Subject: Writing and Literature
Type: Workshop
Delivery Mode: In-Person
Level: Undergraduate

Campus: San Francisco
Course Dates: August 31, 2022 — December 13, 2022
Meetings: Tue/Fri 4:00-05:30PM, Main Bldg - 102 B
Instructor: Marianne Rogoff

Units: 3.0
Enrolled: 16/18 Closed

Description:

Writing 2 continues the work begun in Writing 1 on strengthening students' ability to write, read and discuss at the college level, with emphasis on literary and visual analysis, and research and argumentation skills. The course will revolve around a specific theme selected by the instructor.After 500 years of European settler colonialism in North America, this country's demographics are changing, according to US Census records. By 2060 women of color will again be the majority of all women in this nation, after having long populated (for 10,000+ years) the land now occupied by the United States (US). Women of color are also known, in the US, as ethnic minority and indigenous women. And US cultural productions often misrepresent or exclude women of color, even as they constitute a large segment of the population. Women of color often appear in the margins rather than in the center of artworks such as novels, films, and plays.

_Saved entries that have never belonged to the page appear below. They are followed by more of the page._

scalar-relativistic PBE0 run on isolated neutral Cl–Ar diatomic system, lowest electronic state found, relative to the separate atoms (remark: not checked against measurements) finished: interaction energy (0.15 Å apart) = 10760.7 eV, interaction energy (0.2 Å apart) = 6180.4 eV, interaction energy (0.25 Å apart) = 3927.6 eV, interaction energy (0.3 Å apart) = 2720.6 eV, interaction energy (0.35 Å apart) = 1894.3 eV, interaction energy (0.4 Å apart) = 1344.0 eV
scalar-relativistic PBE0 run on isolated neutral K–Re diatomic system, lowest electronic state found, relative to the separate atoms (remark: not checked against measurements; lacks spin-orbit coupling, which matters here) finished: interaction energy (2.8 Å apart) = -0.108 eV
scalar-relativistic LDA run on an isolated pair of neutral Na and K atoms, lowest electronic state found, relative to the separate atoms (remark: not checked against measurements) finished: interaction energy (0.9 Å apart) = 82.92 eV, interaction energy (1 Å apart) = 58.74 eV, interaction energy (1.1 Å apart) = 41.61 eV, interaction energy (1.2 Å apart) = 28.95 eV, interaction energy (1.3 Å apart) = 19.83 eV, interaction energy (1.4 Å apart) = 13.47 eV
scalar-relativistic CCSD(T) run on isolated neutral N–Tl diatomic system, lowest electronic state found, relative to the separate atoms (remark: not checked against measurements; lacks spin-orbit coupling, which matters here) finished: interaction energy (1.4 Å apart) = 8.151 eV, interaction energy (1.5 Å apart) = 4.338 eV, interaction energy (1.6 Å apart) = 2.078 eV, interaction energy (1.8 Å apart) = -0.114 eV, interaction energy (2 Å apart) = -1.071 eV
scalar-relativistic MP2 run on isolated neutral V–Zn diatomic system, lowest electronic state found, relative to the separate atoms (remark: not checked against measurements) finished: interaction energy (0.6 Å apart) = 614.8 eV, interaction energy (0.7 Å apart) = 351.8 eV, interaction energy (0.8 Å apart) = 214.7 eV, interaction energy (0.9 Å apart) = 135.3 eV, interaction energy (1 Å apart) = 86.23 eV, interaction energy (1.1 Å apart) = 55.06 eV
scalar-relativistic CCSD(T) run on isolated neutral N–Na diatomic system, lowest electronic state found, relative to the separate atoms (remark: not checked against measurements) finished: interaction energy (0.07 Å apart) = 10038.3 eV, interaction energy (0.1 Å apart) = 5971.5 eV, interaction energy (0.125 Å apart) = 4188.2 eV, interaction energy (0.15 Å apart) = 3081.2 eV, interaction energy (0.2 Å apart) = 1859.2 eV, interaction energy (0.25 Å apart) = 1230.1 eV
scalar-relativistic MP2 run on an isolated pair of neutral S and Ru atoms, lowest electronic state found, relative to the separate atoms (remark: not checked against measurements) finished: interaction energy (0.3 Å apart) = 5043.1 eV, interaction energy (0.35 Å apart) = 3515.2 eV, interaction energy (0.4 Å apart) = 2471.1 eV, interaction energy (0.45 Å apart) = 1760.9 eV, interaction energy (0.5 Å apart) = 1290.3 eV, interaction energy (0.6 Å apart) = 740.0 eV
scalar-relativistic CCSD(T) run on an isolated pair of neutral Be and Al atoms, lowest electronic state found, relative to the separate atoms (remark: not checked against measurements) finished: interaction energy (1.2 Å apart) = 12.35 eV, interaction energy (1.3 Å apart) = 8.936 eV, interaction energy (1.4 Å apart) = 6.315 eV, interaction energy (1.5 Å apart) = 4.352 eV, interaction energy (1.6 Å apart) = 2.933 eV, interaction energy (1.8 Å apart) = 1.246 eV
scalar-relativistic MP2 run on an isolated pair of neutral Au and Tl atoms, lowest electronic state found, relative to the separate atoms (remark: not checked against measurements; lacks spin-orbit coupling, which matters here) finished: interaction energy (2 Å apart) = 1.440 eV, interaction energy (2.2 Å apart) = -1.786 eV, interaction energy (2.4 Å apart) = -2.939 eV
scalar-relativistic MP2 run on isolated neutral B–Ta diatomic system, lowest electronic state found, relative to the separate atoms (remark: not checked against measurements; lacks spin-orbit coupling, which matters here) finished: interaction energy (1.5 Å apart) = 0.179 eV, interaction energy (1.6 Å apart) = -1.504 eV, interaction energy (1.8 Å apart) = -2.471 eV
scalar-relativistic ωB97M-V run on isolated neutral P–Re diatomic system, lowest electronic state found, relative to the separate atoms (remark: not checked against measurements; lacks spin-orbit coupling, which matters here) finished: interaction energy (1.5 Å apart) = 9.032 eV, interaction energy (1.6 Å apart) = 3.652 eV, interaction energy (1.8 Å apart) = -1.607 eV, interaction energy (2 Å apart) = -2.916 eV
scalar-relativistic LDA run on isolated neutral Ti–Ag diatomic system, lowest electronic state found, relative to the separate atoms (remark: not checked against measurements) finished: interaction energy (1.2 Å apart) = 48.74 eV, interaction energy (1.3 Å apart) = 30.60 eV, interaction energy (1.4 Å apart) = 18.89 eV, interaction energy (1.5 Å apart) = 11.41 eV, interaction energy (1.6 Å apart) = 6.638 eV, interaction energy (1.8 Å apart) = 1.433 eV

These women are generally hidden, silenced, or stereotyped within dominant (or mainstream) narratives, due to entrenched racial and gender hierarchies. As a result, women of color are rarely given center stage or complex identities, which can lead to their erasure from cultural texts, political discourse, and public spheres. To correct this oversight, our class moves women of color "from margin to center,” in the words of bell hooks. You'll attend a class centered on writing and composition, and you'll complete assignments designed to strengthen your abilities as a writer and scholar, but with Women of Color as a major framework to guide our conversations and inquiries. To "see" what's often made invisible, we will consider the personal, political, and historical experiences of women of color, as we study intersectional forms of oppression within hierarchies of power and privilege. Although the course includes nonfiction texts and topics, students will appreciate the interdisciplinary nuances of fiction, poetry, film, spoken word, performance, photography, protest, and visual art. In this workshop, we also fix our collective lens on the interrelated concepts of remembering and forgetting, not only in our course materials on women of color but also as you write autobiographical and analytical responses to course materials.